AllerFlow is a gluten-specific test for surfaces. It combines the sample collection swab design and classic lateral flow technology. The sample swab holds pre-measured, ready-to-use buffer. Once an area is swabbed, the device is activated with a snap and squeeze action and the sample is then poured onto the lateral flow cassette.

If a sample contains five parts per million of more of gluten, a red line appears on the cassette.

“That’s the easiest way to do something like that and we can do it because these are residue tests and not product tests,” Mora says. “If it’s a product test, it’s more of a per-volume test, which gets a lot more difficult to interpret. And this helps in covering all potential areas where there could be risk.

“This really is a pretty simple, first-level kind of step. It’s not a product test or a really in-depth test. Our products are meant to be used at the sanitation level to ensure that you’re starting with, literally, a clean slate before a product contacts a surface.”

Tests like this become even more important in today’s climate, Mora says, where allergens are on the minds of many consumers. Commissaries and bakeries are spending much more time and money ensuring the food they bill as allergen-free really is.

“The sanitation processes that companies have in place these days are a lot more extreme than they were before. Not only are they testing the product themselves, but surfaces,” he says. “In the past, if they were looking for something specific, they tested the product and that’s how they would measure it.  Now they’re testing the product itself as well as the contact surfaces. They’re trying to minimize their risk. They’re thinking ‘Well, maybe we did good with the product, but if there’s still something on the surface, it could eventually show up in the product at the end of the day anyway.’”

That might be double important when it comes to gluten, which continues to be a hot-button topic among consumers, retailers and producers.

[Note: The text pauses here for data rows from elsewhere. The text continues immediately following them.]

Calculated properties

We ran rigid-ion Morse (force field) on the Sc2O3 (0001) surface (space group R-3c, no. 167) (4.8 Å thick film) and found that its surface energy per unit area is 1.83 J/m^2.

We ran DFT-PBE on the (100) surface of SrNi2As2 (space group I4/mmm) (6.2 Å film) and found that its surface energy per unit area is 0.89 J/m^2.

We ran PET-OMat-S (machine-learned potential) on the CdGa4As4S (11-20) surface (space group R3m, no. 160) (6.0 Å thick film) and found that its surface energy per unit area is 0.53 J/m^2.

When the FeB-type HfSi (100) surface (3.5 Å thick film) is calculated with DFT-PBE, the surface energy per unit area is 2.36 J/m^2.

We ran DFT (LDA) on the C3Si (11-20) surface (space group R3m, no. 160) (8.5 Å thick film) (remark: doubtful: it includes the strain energy of another functional's geometry) and found that its surface energy per unit area is 2.28 J/m^2.

We ran AM05 on the (001) surface of SrSi2 (space group P4132) (6.6 Å film) (remark: doubtful: it includes the strain energy of another functional's geometry) and found that its surface energy per unit area is 0.93 J/m^2.

We ran DFT-PBEsol on the ferroelectric LiTaO3 (11-20) surface (space group R3c, no. 161) (7.7 Å thick film) and found that its surface energy per unit area is 1.46 J/m^2.

We ran DFT-PBE on the (111) surface of PtIn2 (space group Fm-3m) (11.2 Å film) and found that its surface energy per unit area is 0.73 J/m^2.

We ran DFT (r2SCAN) on the (010) surface of ZrO2 (space group Pca21) (5.1 Å film) and found that its surface energy per unit area is 1.72 J/m^2. In the lab, ZrO2 (phase not stated) shows a mean surface energy of 0.6 J/m².

We ran DFT-PBEsol on the (010) facet of demicheleite-(I) (BiSI) (6.2 Å thick film) and found that its surface energy per unit area is 0.44 J/m^2.

We ran LDA+U on the cuprite Cu2O (111) surface (5.0 Å thick film) (remark: doubtful: it includes the strain energy of another functional's geometry) and found that its surface energy per unit area is 1.07 J/m^2.

We ran DFT-PBE on the BeZnO2 (11-20) surface (space group P3m1, no. 156) (5.9 Å thick film) and found that its surface energy per unit area is 0.47 J/m^2.

We ran DFT (LDA) on the (110) surface of MgCuSn (space group F-43m) (6.5 Å film) (remark: doubtful: it includes the strain energy of another functional's geometry) and found that its surface energy per unit area is 1.07 J/m^2.

We ran PET-OMat-S (machine-learned potential) on the (100) surface of YNi2B2C (space group I4/mmm) (7.0 Å film) and found that its surface energy per unit area is 2.04 J/m^2.

We ran r2SCAN+rVV10 on the ordered Sc0.5Al0.5N (010) surface (space group Pna2_1, no. 33) (6.8 Å thick film) and found that its surface energy per unit area is 2.07 J/m^2.

We ran MACE-MPA-0 (machine-learned potential) on the (001) surface of Ni3In2Bi2 (space group C2/m) (5.1 Å film) and found that its surface energy per unit area is 0.30 J/m^2.

We ran PET-OMat-S (machine-learned potential) on the RuCo3Ni2 (110) surface (space group Pmmm, no. 47) (8.1 Å thick film) and found that its surface energy per unit area is 2.05 J/m^2.

We ran PET-OMAD-S (machine-learned potential) on the CuPt-ordered GaAs0.5Sb0.5 (11-20) surface (space group R3m, no. 160) (8.5 Å thick film) and found that its surface energy per unit area is 0.52 J/m^2.

We ran PET-OMat-S (machine-learned potential) on the MnP-type NiGe (100) surface (7.9 Å thick film) and found that its surface energy per unit area is 1.63 J/m^2.

We ran MACE-MPA-0 (machine-learned potential) on the ordered NiGe0.5Si0.5 (100) surface (space group P2_1, no. 4) (9.3 Å thick film) and found that its surface energy per unit area is 0.72 J/m^2.

We ran SevenNet-l3i5 (machine-learned potential) on the MnCoB2 (100) surface (space group Pmn2_1, no. 31) (7.6 Å thick film) and found that its surface energy per unit area is 2.64 J/m^2.

We ran PW91 on the α-Li3Sb (0001) surface (8.3 Å thick film) (remark: doubtful: it includes the strain energy of another functional's geometry) and found that its surface energy per unit area is 0.36 J/m^2.

We ran PET-OMat-S+D3(BJ) (machine-learned potential) on the AgTaS3 (001) surface (space group Pnma, no. 62) (18.4 Å thick film) and found that its surface energy per unit area is 0.32 J/m^2.

We ran DFT (r2SCAN) on the TiSi (010) surface (space group Cmmm, no. 65) (6.2 Å thick film) (remark: doubtful: it includes the strain energy of another functional's geometry) and found that its surface energy per unit area is 1.12 J/m^2.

“If you have a product and you’re going to claim it was made in a gluten-free facility, or something like that, you have to live by that seal that’s on the box of your product,” Mora says. “Our customers have definitely increased the amount of testing they’re doing because of the awareness. I would say in the last couple of years it’s changed drastically. It’s been brought to the forefront a lot more because so many people nowadays are claiming to have gluten-free diets. It’s changed a lot in the sense that it’s more of a common test for a lot of different customers. The marketing of the products themselves has a lot to do with it.”

Not to mention, allergen detection is now a common topic of discussion when it comes to audits.

“We always get the phone call from the customer that says they need to verify my sanitation procedures and almost always in that same conversation, allergens and allergen checks are brought up,” Mora says. “The auditors out there are also looking for it. Now they’re asking, ‘Do you clean and what are you doing about checking for allergens?’ It used to be more like ‘you probably should.’ Now it’s more like ‘Tell me what you used today.’”


“The sanitation processes that companies have in place these days are a lot more extreme than they were before.”